Blowing the whistle on the "fix" proposed by the Opposition and being considered by the Government, Garnaut has stated the obvious. Dealing with climate change is about changing behaviour. Why have petrol in the scheme if you don't send the price signal telling people they should use less of it?
Garnaut has put up a pure model. Don't delay in starting the scheme; begin in 2010 and, if possible, without phasing. Don't exclude sectors (except agriculture, for now). Direct compensation strictly according to need and means. Let the market signals do their job.
Despite the inquiry being commissioned by Kevin Rudd with support from the Labor premiers largely as a political exercise, Garnaut is strongly independent. "I'm just one input into the Prime Minister's thinking and he's just one input into mine." Ouch. The Government had distanced itself from Garnaut, saying his is only one "input".
The draft report is testing for Rudd, effectively setting benchmarks against which to judge the coming green paper. On some issues - almost certainly including petrol - the Government won't want to be as pure as Garnaut. Nelson believes it is better to be populist (and, he hopes, more popular) than pure. He's sticking with his offset proposition, saying the Coalition will protect motorists.

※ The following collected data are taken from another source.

DFT results

| Compound | Symmetry | Case | Functional | Remark | Result |
|---|---|---|---|---|---|
| Cd$_2$NiO$_3$ | P$\bar{3}$m1 | parallel spin alignment | DFT-PBEsol | - | maximum site-projected spin moment 1.489 Bohr magnetons; DOS within ~0.4 eV of E$_F$ 0.320 states/eV per atom; spin polarisation of the electronic states near the Fermi level -5.62 % |
| LuCo | Pm-3m | - | PBEsol+SOC | - | maximum site-projected spin moment 0.481 Bohr magnetons; largest magnitude of the atomic orbital moment μ$_L$ 0.029 Bohr magnetons |
| Pr2O2Se | P-3m1 | on the lattice of Pr2O2S | r2SCAN+SOC | - | maximum site-projected spin moment 1.827 Bohr magnetons |
| Ca$_2$CuF$_8$ | C2/m | under biaxial strain of +3% in the (010) plane | AM05 | - | maximum site-projected spin moment 0.028 Bohr magnetons |
| CuMo$_2$O$_8$Zn | P$\bar{1}$ | - | MGGAC | - | maximum site-projected spin moment 0.705 Bohr magnetons |
| CrF$_5$Mg | C2/c | AFM ↑↑↓↓ | r2SCANh | - | maximum site-projected spin moment 2.851 Bohr magnetons; energy relative to the ferromagnetically initialized state 0.376 meV per Cr atom |
| Al$_3$Co$_3$Li$_3$Nb$_2$Ta | Imm2 | Imm2 ordering, 33% unlike pairs | DFT-PBEsol | doubtful | maximum site-projected spin moment 0.032 Bohr magnetons |
| Ca$_3$Co$_3$PbSn$_2$ | Imm2 | - | DFT-PBE | - | maximum site-projected spin moment 1.080 Bohr magnetons |
| TiMnFe2Ir2Al2 | I-4 | - | DFT (r2SCAN) | doubtful | maximum site-projected spin moment 3.351 Bohr magnetons |
| Se$_8$TaTi$_2$V | P$\bar{1}$ | at the lattice parameters of TaVSn$_2$Se$_8$ | HISS | - | maximum site-projected spin moment 1.968 Bohr magnetons |
| AgCrP$_2$S$_6$ | P2/c | under uniaxial strain of +1.2% in the [001] direction | HSE12s | not the ground state | maximum site-projected spin moment 3.131 Bohr magnetons |
| GdKTe$_2$ | R$\bar{3}$m | under uniaxial strain of +1% in the [1$\bar{1}$00] direction | DFT-PBEsol | - | maximum site-projected spin moment 6.954 Bohr magnetons; ΔE vs. the undeformed cell 0.449 meV/atom; longitudinal stress in uniaxial tension (+) or compression (−) 0.414 GPa |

DFT results

crystal; space group; case; functional; remark; result; measured
Cu7In6; R-3m, no. 166; Hg on the In site (Hg_In) (16-fold site), site fraction 1/24; r²SCAN; -; ΔE_sub 0.19 eV; -
double perovskite Ba2ScSbO6; -; Sn on the Sb site (Sn_Sb), site fraction 1/4; HSE06; doubtful: it includes the strain energy of another functional's geometry; ΔE_sub 2.51 eV; -
Pd3Ag2Al; C2/m, no. 12; neutral vacancy on the Ag sublattice (V_Ag) (site 2 of 3), 36-atom supercell, elemental reference states; LDA; doubtful: it includes the strain energy of another functional's geometry; defect formation energy 1.31 eV; -
Mg2SiO4 (magnesium orthosilicate); Fddd, no. 70; (001) surface, 13.5 Å thick film; HISS; -; calculated minimum direct band gap 6.061 eV; bulk Mg2SiO4 (forsterite, Pnma): band gap = 8.8 eV
Ta2RuN3; P-62m, no. 189; -; PBEsol; -; volume 10.9 Å³/atom; -
Sr2NbN3; C2/c, no. 15; Ta on the Nb site (Ta_Nb), site fraction 1/4; LDA; doubtful: it includes the strain energy of another functional's geometry; ΔE_sub -0.62 eV; -
MgAu2Bi; P4/mmm, no. 123; (110) surface, 9.7 Å thick film; HSE12s; doubtful: it includes the strain energy of another functional's geometry; surface energy per unit area 0.56 J/m²; -
Ag7Cu2; C2/m; -; r²SCAN; -; density of states within about 0.4 eV of the Fermi energy 0.271 states/eV per atom; -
Experiment gives Se (P3221) at ambient pressure a highest zone-centre phonon of 237 cm⁻¹ (Raman-active A1 mode). Calculations on monoclinic Se (space group C2/m) (at p = 4 GPa) with r²SCAN+D3(BJ) (remark: without LO-TO splitting) yield a maximum zone-center phonon frequency (no LO-TO splitting) of 384 cm⁻¹.
Calculations on Ag2Zn2In2TeSe5 (space group P1) with PET-OMat-S (machine-learned potential) (remark: without LO-TO splitting) yield a maximum zone-center phonon frequency (no LO-TO splitting) of 213 cm⁻¹.
With MACE-MPA-0 (machine-learned potential), we obtain for monoclinic Al$_6$InSb$_3$As$_4$ (space group C2/m) (at p = 8 GPa) (remark: without LO-TO splitting) a maximum zone-center phonon frequency (no LO-TO splitting) of 288 cm⁻¹.
Calculations on MgIn2SeS3 (space group P1) (+3.6% uniaxial strain along [100], other dimensions held) with r²SCAN (remark: without LO-TO splitting) yield a maximum zone-center phonon frequency (no LO-TO splitting) of 330 cm⁻¹.
With r²SCAN, we obtain for rhombohedral KICl$_2$ (space group R-3m) (with the lattice vectors of RbICl$_2$) (remark: without LO-TO splitting) a maximum zone-center phonon frequency (no LO-TO splitting) of 259 cm⁻¹.
With r²SCAN, we obtain for tetragonal Sr$_2$LaAgF$_8$ (strontium lanthanum silver fluoride) (space group I4/mmm) (with the lattice vectors of Ca$_2$LaAgF$_8$) (remark: without LO-TO splitting) a maximum zone-center phonon frequency (no LO-TO splitting) of 441 cm⁻¹.
Calculations on trigonal Nb$_2$SnSe$_6$ (niobium tin selenide) (space group P-3m1) with rVV10 (remark: without LO-TO splitting) yield a maximum zone-center phonon frequency (no LO-TO splitting) of 268 cm⁻¹.
Calculations on cubic LiAlSi (lithium aluminum silicide) (space group F-43m) with PET-OMAD-S (machine-learned potential) (remark: without LO-TO splitting) yield a maximum zone-center phonon frequency (no LO-TO splitting) of 372 cm⁻¹.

Pb₂NbIrO₆ (Fm-3m) was studied in HLE17 (remark: doubtful), where its electron band mass equals 0.39 m_0.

First-principles data

p(2×2) asymmetric-dimer phase of clean Si0.5Ge0.5(100), surface Si atom (bonded to 3 Ge, and to C of the adsorbate; 0.4 Å below the adsorbate-free surface's top heavy atom) beside reacted AlEt3 (split into C4H10Al (on Ge) and C2H5 (on Si)), adsorbed at an areal density of 0.82/nm²; r2SCAN+rVV10 (remark: one random arrangement of the alloy; other products may be lower); shortest bond length Si-Ge: 2.40 Å; longest bond length Si-Ge: 2.44 Å; bond length Si-C (to the adsorbate): 1.89 Å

First-principles data

According to r2SCAN meta-GGA, tetragonal InV₂O₄ in I4₁/amd, No. 141 has a magnetic moment per atom of 0.00 μ_B/atom.
At the r2SCAN meta-GGA level, orthorhombic MnFeB₂ in Pmc2₁, No. 26 shows a magnetic moment per atom of 1.09 μ_B/atom. In the lab, MnFeB2 (alloy, Pnma) shows a saturation moment per atom of 0.6816 μB (magnetometry).
At the r2SCAN+U level, orthorhombic PtTiCl₆ in Fdd2, No. 43 shows a magnetic moment per atom of 0.00 μ_B/atom.
At the r2SCAN meta-GGA level, monoclinic KSi₈As₃ in C2/m, No. 12 shows a magnetic moment per atom of 0.00 μ_B/atom.
At the HSE06 hybrid DFT level, tetragonal SrLaMgPN₄ in I4̄, No. 82 shows a magnetic moment per atom of 0.00 μ_B/atom.
At the r2SCAN+rVV10 level, rhombohedral LiBiTeSe in R3m, No. 160 shows a magnetic moment per atom of 0.00 μ_B/atom.
At the r2SCAN meta-GGA level, Hf23Ti8MoO64 in Cm (remark: the magnetic order is undecided) shows a magnetic moment per atom of 0.02 μ_B/atom.
At the r2SCAN+rVV10 level, Zr5Pb3 in P63/mcm shows a magnetic moment per atom of 0.00 μ_B/atom.
According to r2SCAN meta-GGA, Tm2O2Se in P-3m1 (remark: 4f moments left out) has a magnetic moment per atom of 0.00 μ_B/atom.
According to r2SCAN+D4, rhombohedral Al₂SbSe in R3m, No. 160 has a magnetic moment per atom of 0.00 μ_B/atom.
At the r2SCAN meta-GGA level, ZnRh2Se4 in Fd-3m shows a magnetic moment per atom of 0.00 μ_B/atom.
According to r2SCAN meta-GGA, tetragonal Rh₂TiSn in P4/mmm, No. 123 has a magnetic moment per atom of 0.00 μ_B/atom.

First-principles data

1. TaSiAs (space group P4/nmm), (001) surface: DFT (r2SCAN) (remark: on (001), nearest to As and Ta) activation barrier E_a for dissociative adsorption of H₂(g) calculated with the r2SCAN functional 1.02 eV, DFT-r2SCAN transition-state energy for bond cleavage in H₂ 1.02 eV, H₂ dissociated-state energy with the fragments next to each other (r2SCAN meta-GGA) 0.30 eV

Garnaut says all revenue from permit sales should be returned to households or business. Household help should be concentrated "on the bottom half of the income distribution" to overcome the scheme's regressive effects. The intersection between winning and losing families could be political dynamite.
In 12 months, climate change has turned from electoral gold for Rudd into what Garnaut dubs "a diabolical policy problem". Voters saw combatting global warming as
a romantic cause. Confronted with the costs to them personally, inevitably that cause won't seem so attractive. The community's most vulnerable will be worried, regardless of compensation; higher income earners will feel short-changed. Big business has bluntly declared it will pass on the costs.
Selling emissions trading will be an enormous challenge for Rudd as he tries to contain the losers and cope with the detail, as well as keep alive the cause, so people think saving the planet, or at least the Murray Darling, is worth some personal pain.